What Can Be Expected From The UAS Sector In The Near Term?

Posted by Daniel DePalma on March 18, 2014 No Comments
Categories : Policy & Regulations

Commercial and civil drones will be flying in U.S. skies. That fact is inevitable – technological progress in the 21st century has become a deluge of advancements, upgrades and improvements. Drones are just part of the storm. The aircraft offer too many beneficial applications to not become a factor in American life, and the burgeoning drone industry has the potential to be quite profitable.

What remains in doubt is when and how drones will be integrated into the national airspace system (NAS). The Federal Aviation Administration (FAA) has a complex task at hand, and industry observers are uncertain as to when unmanned aerial systems (UAS) will be flying overhead.

Michael Blades, aerospace and defense senior industry analyst at market research and consulting firm Frost & Sullivan, does not believe the FAA will publish complete guidelines for commercial and civil small UAS operations by the end of this year. The agency – spurred by Congress via the FAA Modernization and Reform Act of 2012 to develop a plan for the safe integration of drones into the NAS by Sept. 30, 2015 – expects to finalize a proposal for small UAS operations before year-end.

Blades instead thinks the FAA will issue the regulations for drones under 55 pounds incrementally, ‘probably a little later than November,’ in order to have ‘something piecemeal to appease commercial operators.’ He does envision that the full rules for small UAS will be in place by the end of 2015.

So, when the FAA does have its regulations set for small UAS, what might the procedure be by which operators are allowed to fly their aircraft legally? Blades offers his thoughts.

‘My guess is [the FAA] is going to have some sort of process where you have an identification number that you need to put on your small UAS,’ he says. ‘It would be like getting a driver's license.’ He adds that operators may have to prove that they can competently control a UAS at a test site – something akin to passing a driver's test.

Blades notes that the FAA may use Australia as a model. The country already has a standard authorization system for commercial UAS operations, and according to Blades, Australia has more than 70 different approvals.

Once commercial and civil drone regulations begin to emerge in the U.S., agriculture could be the first industry to realize the benefits of UAS. Blades theorizes that the FAA may first establish rules for farmers out of practicality.

‘If you're flying something over your own fields or your own area for your own business purposes, you don't have to worry about the privacy issues or the safety issues,’ he explains. ‘How many farms are next to airports?’

Although Blades thinks that the agricultural market will be big, he concedes that it may ramp up slowly. He anticipates that it will be incumbent upon companies to make a full-fledged effort to ‘sell’ UAS technology to farmers – in other words, companies may have to convince farmers that drones are worth their while.

And it may not be as simple as farmers purchasing UAS platforms to use on their own. Rather, Blades imagines companies will have to offer full-service, end-to-end capabilities.

‘Farmers are not going to want a platform,’ he contends. ‘They're going to want somebody to fly over, get information, reduce that data and tell them exactly what they need to do.
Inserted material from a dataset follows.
Calculations on AuZn<sub>5</sub> in Cmmm, no. 65 with TPSS (remark: doubtful: it includes the strain energy of another functional's geometry) yield an enthalpy of formation of -0.08 eV atom⁻¹. Calculations on Au<sub>2</sub>TeBr<sub>6</sub> in R-3, no. 148 with PBEsol+D3 (remark: doubtful: it includes the strain energy of another functional's geometry) yield an enthalpy of formation of -0.36 eV atom⁻¹. With HSE06 hybrid DFT, we obtain for NaLiGe<sub>2</sub>Cl<sub>6</sub> in R3, no. 146 (remark: doubtful: it includes the strain energy of another functional's geometry) an enthalpy of formation of -1.24 eV atom⁻¹. With DFT-LDA, we obtain for C<sub>6</sub>H<sub>2</sub>Cl<sub>4</sub> in P2<sub>1</sub>/c, no. 14 an enthalpy of formation of -0.14 eV atom⁻¹. With DFT (PBEsol), we obtain for Hf<sub>2</sub>TaSi<sub>2</sub> in P4/mbm, no. 127 an enthalpy of formation of -0.85 eV atom⁻¹. With PET-OMat-S (machine-learned potential), we obtain for TiNi<sub>2</sub>Ga in P4/mmm, no. 123 an enthalpy of formation of -0.42 eV atom⁻¹. As measured, TiNi2Ga (Fm-3m) has a formation enthalpy of -170 kJ/mol, or -0.4405 eV/atom (298 K, direct reaction calorimetry). With DFT-LDA, we obtain for TiRuIr<sub>2</sub> in P4/mmm, no. 123 (remark: doubtful: it includes the strain energy of another functional's geometry) an enthalpy of formation of -0.54 eV atom⁻¹. Calculations on Mn<sub>4</sub>AgAl<sub>5</sub> in P4/mmm, no. 123 with DFT (PBEsol) yield an enthalpy of formation of -0.22 eV atom⁻¹. Calculations on ScRh<sub>4</sub>Ga<sub>3</sub> in Pmmm, no. 47 with MS-PBEl yield an enthalpy of formation of -0.85 eV atom⁻¹. Calculations on Cs<sub>2</sub>AuP in Cmcm, no. 63 with MS2 (remark: doubtful: it includes the strain energy of another functional's geometry) yield an enthalpy of formation of -0.44 eV atom⁻¹. With vdW-DF, we obtain for Y<sub>3</sub>NbO<sub>7</sub> in Pnma, no. 62 (remark: doubtful: it includes the strain energy of another functional's geometry) an enthalpy of formation of -3.60 eV atom⁻¹. Calculations on Ru<sub>3</sub>Co in Imm2, no. 44 with SevenNet-0 (machine-learned potential) (remark: doubtful: it relaxed to a cell whose proportions differ from the given one's by over 8%) yield an enthalpy of formation of 0.09 eV atom⁻¹. With PET-MAD-S 1.6 (machine-learned potential), we obtain for CdAsP in C2, no. 5 (remark: doubtful: it relaxed to a cell whose proportions differ from the given one's by over 8%) an enthalpy of formation of 0.12 eV atom⁻¹. With DFT-LDA, we obtain for MgCdZnSnS<sub>4</sub> in I-4, no. 82 (remark: doubtful: it includes the strain energy of another functional's geometry) an enthalpy of formation of -0.79 eV atom⁻¹. With PET-OMat-S (machine-learned potential), we obtain for Sr<sub>4</sub>CoAg<sub>3</sub> in R-3m, no. 166 (remark: not the ground state) an enthalpy of formation of -0.03 eV atom⁻¹. Calculations on Ta<sub>4</sub>Si<sub>3</sub>P in R-3m, no. 166 with optPBE-vdW yield an enthalpy of formation of -0.12 eV atom⁻¹.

Farmers will want the end product, the end data.’

UAS applications, of course, do not end with farming. In the short term, Blades cites law enforcement agencies and first responders as the largest markets after agriculture. Inspection, surveying, mapping and construction services are among the numerous other sectors that will soon make use of drone technology.

‘Everything else can be categorized as 'other,'’ Blades suggests. ‘There are so many applications. There are so many things that people aren't thinking about.’